Easily Confused Words: Sequins vs. Sequence

Sequins and sequence are easily confused words.

The spell-check application of most word processing software programs would not catch a slip-up of these two words. Spell-check is looking for words that aren’t in its dictionary, and words that resemble words in its dictionary but are possibly spelled wrong. Spell-check isn’t perfect. It doesn’t know and can’t guess what word you wanted or what word you meant, it can only judge the words on the page. If you used words that are all spelled correctly, it gives you a pass anyway.

Autocorrect suggests words that start with the same letters. It suggests what word you may want to save time, but quite often, its suggestions couldn’t be more off base and produces humorous results.

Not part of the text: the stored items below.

[PBEsol] SnSi13 in Cm, neutral Si interstitial, 42-atom cell, Sn-rich: formation energy = 2.3 eV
Calculated properties

When KRh2Te2 [I4/mmm] is calculated with r2SCAN, the net magnetic moment is 0.18 μB per atom.

We ran PBE on HfAl3C3 [P63/mmc] and found that its net magnetic moment is 0.00 μB per atom.

We ran optB86b-vdW on ZnBaSb2 [I4/mmm] and found that its net magnetic moment is 0.00 μB per atom.

When HfBa2P2S [P-3m1] is calculated with r2SCAN+rVV10, the net magnetic moment is 0.00 μB per atom.

We ran r2SCAN+rVV10 on TiRb3Cl4F2 [I4/mmm] and found that its net magnetic moment is 0.00 μB per atom.

We ran r2SCAN+rVV10 on La5Bi3 [P63/mcm] (remark: the magnetic order is undecided) and found that its net magnetic moment is 0.21 μB per atom.

We ran r2SCANh on SrLi2SiS4 [I-42m] and found that its net magnetic moment is 0.00 μB per atom.

When MnBaN2 [Cmce] is calculated with r2SCAN, the net magnetic moment is 0.00 μB per atom.

When CuSO4·H2O [P-1] is calculated with PBE, the net magnetic moment is 0.00 μB per atom.

When CdSiAs2 [P-4m2] is calculated with r2SCAN+rVV10, the net magnetic moment is 0.00 μB per atom.

When TiRbF5 [P21] is calculated with r2SCAN+U, the net magnetic moment is 0.00 μB per atom.

We ran PBE on CoNi3Be4 [P4/mmm] and found that its net magnetic moment is 0.00 μB per atom.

First-principles data

Q: What does HSE06 on r²SCAN geometries give for an O atom (bonded to 1 In, 1 Ga and 2 Zn; 3.76 Å from the defect) at interstitial H (charge +1; as a hydroxyl; nearest metals Ga at 2.5 Å, Ga at 2.6 Å, Zn at 2.6 Å, In at 2.7 Å and Ga at 2.9 Å) in amorphous InGaZnO4 of low density (5.24 g/cm³) (remark: such values missed their lab check; a learned potential made the glass)?
A: The NQCC C_Q for ¹⁷O is 2.09 MHz.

{"formula": "BaZnSeTe", "sg": "R3m", "xc": "MACE-MPA-0 (machine-learned potential)", "volume [A^3/atom]": 30.8}
{"formula": "magnesium cadmium tin selenide (Mg2CdSn5Se8)", "sg": "Pm", "xc": "rev-vdW-DF2", "volume [A^3/atom]": 27.7}
{"formula": "I2O5", "sg": "P21/c", "xc": "PBEsol", "volume [A^3/atom]": 15.1}
{"formula": "hafnium niobium oxide (Hf3NbO8)", "sg": "P-4m2", "case": "(001)-plane biaxial strain: +1%", "xc": "PBE", "volume [A^3/atom]": 11.4}
{"formula": "copper tantalum niobium oxide (Cu2TaNbO6)", "sg": "R3", "xc": "RPBE", "volume [A^3/atom]": 11.6}
{"formula": "hafnium titanium molybdenum nitride (Hf2Ti3Mo3N8)", "sg": "Pm", "case": "+1% uniaxial strain parallel to [001]", "xc": "PET-MAD-S 1.6 (machine-learned potential)", "volume [A^3/atom]": 10.4}
{"formula": "copper indium iodide (CuInI4)", "sg": "P2/m", "case": "at p = 1.5 GPa", "xc": "PET-OMAD-S+D3(BJ) (machine-learned potential)", "volume [A^3/atom]": 28.2}
{"formula": "BaSrHfTiO6", "sg": "P4/nmm", "xc": "SevenNet-l3i5 (machine-learned potential)", "volume [A^3/atom]": 13.7}
{"formula": "CaZn5", "sg": "P6/mmm", "xc": "PBE", "volume [A^3/atom]": 17.9}
{"formula": "cubic perovskite cesium lead iodide", "xc": "vdW-DF2", "volume [A^3/atom]": 54.7, "experiment": "CsPbI3 (Pnma): volume 44.39 Å³/atom (293 K, diffraction)"}
{"formula": "platinum palladium nickel silicide (PtPdNi2Si4)", "sg": "Pm", "xc": "SevenNet-0 (machine-learned potential)", "remark": "doubtful: it relaxed to a cell whose proportions differ from the given one's by over 8%", "volume [A^3/atom]": 13.7}
{"formula": "sodium lanthanum manganese fluoride (NaLaMn2F8)", "sg": "I422", "xc": "PBE+U", "volume [A^3/atom]": 14.2}
{"formula": "normal spinel magnesium orthostannate", "xc": "revTPSS", "volume [A^3/atom]": 11.5}
{"formula": "Al2GeSiO7", "sg": "Cm", "xc": "rigid-ion Morse (force field)", "volume [A^3/atom]": 10.3}
{"formula": "ferric oxide", "sg": "R-3c", "xc": "SevenNet-l3i5 (machine-learned potential)", "remark": "not the ground state", "volume [A^3/atom]": 10.6, "experiment": "Fe2O3 (C2/c): volume 10.07 Å³/atom (293 K, diffraction)"}
{"formula": "manganese dioxide", "sg": "I4_1/amd", "xc": "PET-OMat-S (machine-learned potential)", "remark": "not the ground state", "volume [A^3/atom]": 10.9, "experiment": "MnO2 (P42/mnm): volume 9.25 Å³/atom (diffraction)"}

Sequin is a noun, its plural form is sequins. Sequins are round, shiny plastic discs used to enhance the decoration on evening dresses, or costumes of partygoers, dancers, and ice skaters’ costumes. When light hits sequins, they sparkle like a fish’s scales.

Most small sequins have a hole in the center so they can be sewed to the surface of fabric with clear thread. Sequins come in all sizes, and sometimes they need to move a little. On a textured or fringed garment, all those sparkles need to move around, like Latin ballroom dance competitors. So larger sequins that often have a hole closer to one edge (instead of the center) are also called paillettes.

Sequence is a noun. It means an orderly line or set of things, like numbers.

The following sentence uses both words correctly:

Sequoia spent months sewing thousands of sequins in sequence on her spandex tube dress to get the perfect mermaid costume ready for the Halloween Ball.